Cetera’s Roth: RCAP Filing Is ‘Fresh Start,’ With Money for Rep Retention
March 28, 2016
By James J. Green, ThinkAdvisor
RCS Capital Corp. (RCAPQ) announced Monday that some of the holding companies of its broker-dealers, and other debt holders, filed a prepackaged plan of reorganization under Chapter 11 with the U.S. Bankruptcy Court for the District of Delaware.
Larry Roth, CEO of the IBD network Cetera Financial Group, which RCAP purchased in January 2014 and includes 10 broker-dealers, said in a statement that the filing “puts us in the home stretch to complete our transformation into a Cetera-only organization that is independent, well-capitalized and privately owned.” He said the reorganization, now scheduled for completion by May 2016 (pending bankruptcy court, regulatory and other approvals) “will truly be a fresh start for Cetera that will include significant additional capital for us.”

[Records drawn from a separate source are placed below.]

Relaxed structures: AgHgAsS3

In AgHgAsS3, every As atom was replaced by P, Sb or Bi. Each began in the structure of AgHgAsS3, and the atoms and the lattice relaxed within its symmetry.

AgHgAsS3 (Cc), relaxed in LDA (CP2K):
{"group": "Cc", "cell": {"a": 6.619, "b": 11.085, "c": 7.508, "beta": 116.1}, "sites": [["Ag", "4a", 0.4978, 0.2292, 0.7544], ["As", "4a", 0.0149, 0.4002, 0.7758], ["Hg", "4a", 0.0103, 0.0672, 0.7911], ["S", "4a", 0.2505, 0.2445, 0.9281], ["S", "4a", 0.259, 0.4545, 0.4811], ["S", "4a", 0.2946, 0.1218, 0.4371]]}

AgHgPS3 (Cc), relaxed in PBEsol (VASP):
{"group": "Cc", "cell": {"a": 6.454, "b": 11.117, "c": 7.614, "beta": 112.72}, "sites": [["Ag", "4a", 0.4936, 0.4648, 0.7481], ["Hg", "4a", 0.471, 0.1885, 0.2066], ["P", "4a", 0.4753, 0.1401, 0.7036], ["S", "4a", 0.0294, 0.2207, 0.0305], ["S", "4a", 0.0717, 0.4944, 0.5716], ["S", "4a", 0.1184, 0.1202, 0.572]]}

AgHgPS3 (Cc), relaxed in LDA (CP2K):
{"group": "Cc", "cell": {"a": 6.39, "b": 11.047, "c": 7.489, "beta": 113.22}, "sites": [["Ag", "4a", 0.0087, 0.0359, 0.7529], ["Hg", "4a", 0.0295, 0.3124, 0.2964], ["P", "4a", 0.0201, 0.3586, 0.7922], ["S", "4a", 0.3815, 0.3782, 0.925], ["S", "4a", 0.4298, 0.0039, 0.9319], ["S", "4a", 0.4711, 0.2821, 0.4692]]}

AgHgSbS3 (Cc), relaxed in PBEsol (VASP):
{"group": "Cc", "cell": {"a": 6.893, "b": 11.4, "c": 7.508, "beta": 115.04}, "sites": [["Ag", "4a", 0.499, 0.244, 0.7511], ["Hg", "4a", 0.0064, 0.0753, 0.7719], ["S", "4a", 0.2467, 0.2391, 0.9236], ["S", "4a", 0.2777, 0.4463, 0.5024], ["S", "4a", 0.2908, 0.1219, 0.455], ["Sb", "4a", 0.0064, 0.41, 0.7635]]}

AgHgSbS3 (Cc), relaxed in LDA (CP2K):
{"group": "Cc", "cell": {"a": 6.833, "b": 11.311, "c": 7.365, "beta": 114.57}, "sites": [["Ag", "4a", 0.0012, 0.2447, 0.2476], ["Hg", "4a", 0.4928, 0.0755, 0.2317], ["S", "4a", 0.2117, 0.1192, 0.5427], ["S", "4a", 0.2205, 0.4418, 0.498], ["S", "4a", 0.2534, 0.2395, 0.0735], ["Sb", "4a", 0.4935, 0.4119, 0.239]]}

AgHgBiS3 (Cc), relaxed in PBEsol (VASP):
{"group": "Cc", "cell": {"a": 7.051, "b": 11.551, "c": 7.302, "beta": 114.79}, "sites": [["Ag", "4a", 0.4984, 0.247, 0.7403], ["Bi", "4a", 0.4986, 0.4194, 0.2548], ["Hg", "4a", 0.4949, 0.0804, 0.2532], ["S", "4a", 0.2047, 0.1161, 0.527], ["S", "4a", 0.218, 0.4364, 0.4822], ["S", "4a", 0.2583, 0.2336, 0.0749]]}

AgHgBiS3 (Cc), relaxed in LDA (CP2K):
{"group": "Cc", "cell": {"a": 6.943, "b": 11.48, "c": 7.226, "beta": 114.11}, "sites": [["Ag", "4a", 0.4994, 0.2483, 0.7434], ["Bi", "4a", 0.4976, 0.4195, 0.2534], ["Hg", "4a", 0.4933, 0.0795, 0.2516], ["S", "4a", 0.2111, 0.1157, 0.5274], ["S", "4a", 0.2138, 0.4347, 0.4846], ["S", "4a", 0.2578, 0.2341, 0.0721]]}

AgHgSbS3 (Cc), held on the lattice of AgHgAsS3, relaxed in r2SCAN (VASP):
{"group": "Cc", "cell": {"a": 6.698, "b": 11.344, "c": 7.845, "beta": 113.98}, "sites": [["Ag", "4a", 0.4933, 0.4884, 0.239], ["Hg", "4a", 0.0161, 0.3253, 0.2718], ["S", "4a", 0.416, 0.3739, 0.9508], ["S", "4a", 0.4206, 0.0106, 0.9227], ["S", "4a", 0.4713, 0.2998, 0.5042], ["Sb", "4a", 0.0234, 0.3413, 0.7791]]}

AgHgSbS3 (Cc), held on the lattice of AgHgAsS3, relaxed in PBEsol (VASP):
{"group": "Cc", "cell": {"a": 6.666, "b": 11.204, "c": 7.628, "beta": 115.13}, "sites": [["Ag", "4a", 0.4994, 0.4886, 0.2452], ["Hg", "4a", 0.022, 0.3257, 0.2756], ["S", "4a", 0.4139, 0.3706, 0.9512], ["S", "4a", 0.4217, 0.0079, 0.9277], ["S", "4a", 0.4728, 0.3081, 0.5037], ["Sb", "4a", 0.0109, 0.3376, 0.7643]]}

AgHgSbS3 (Cc), held on the lattice of AgHgAsS3, relaxed in LDA (CP2K):
{"group": "Cc", "cell": {"a": 6.62, "b": 11.086, "c": 7.508, "beta": 116.1}, "sites": [["Ag", "4a", 0.4959, 0.2394, 0.7481], ["Hg", "4a", 0.0035, 0.0775, 0.7709], ["S", "4a", 0.2563, 0.2434, 0.9324], ["S", "4a", 0.2822, 0.4364, 0.5035], ["S", "4a", 0.2855, 0.1172, 0.4527], ["Sb", "4a", 0.0035, 0.4151, 0.7599]]}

That capital will help fund a retention program for eligible Cetera-affiliated advisors in the new Cetera-only company. Moreover, the secured debtholders have “agreed that the reorganization will not affect the current advisor deferred compensation arrangements,” according to an RCAP press release, which said Friday’s action “is expected to be the final Chapter 11 filing needed to successfully conclude the company’s restructuring process.”
Once the restructuring is complete, RCAP said that Cetera “will operate as a wholly owned, privately held business of RCS Capital, which will be owned by a group of institutional investors experienced in the financial services industry.”
Roth said, “We’re grateful to our advisors and institutions who have remained extremely loyal throughout this process, which validates the strong value proposition of Cetera.”
RCAP said that the prepackaged plan has been accepted by 78.7% of the holders of its outstanding first lien debt and 90.3% of the second lien debtholders. It said that Cetera’s payroll and benefits, vendor payables and “all other liabilities at these entities, including the deferred compensation plans, will continue as is and will not be impaired or modified.”
When RCAP filed for bankruptcy protection in Delaware on Jan. 31 as expected, court filings said Cetera planned to spend some $50 million on programs to retain some of the roughly 9,000 independent advisors affiliated with its network of broker-dealers. In its release Friday, RCAP said “a group of the existing lenders have fully committed to invest $150 million in new capital” which will include “continued significant investments in technology, advisor growth and service enhancements.”
More on Retention Plan
Joseph Kuo, a spokesman for Cetera, said Cetera has “worked closely with the leadership of our network’s member firms to develop a methodology for participation in our advisor retention program, encompassing a range of qualitative and quantitative factors. Our firms have commenced the process of communicating further details to eligible advisors on an individual basis, and given the size of our advisor base, this will take some time.”
Broker-dealer recruiter Jonathan Henschen says it is his understanding that the retention deals will represent 2% to 11% of one year’s trailing 12-month commissions.
Kathy Moss, president of Minneapolis-based JRA Financial, a Cetera Advisor Networks-affiliated independent wealth management firm, said that “no matter what Cetera does, they are not going to please everyone. We believe Cetera has provided us with clarity moving forward, and we appreciate the value of the retention bonus and what it represents.”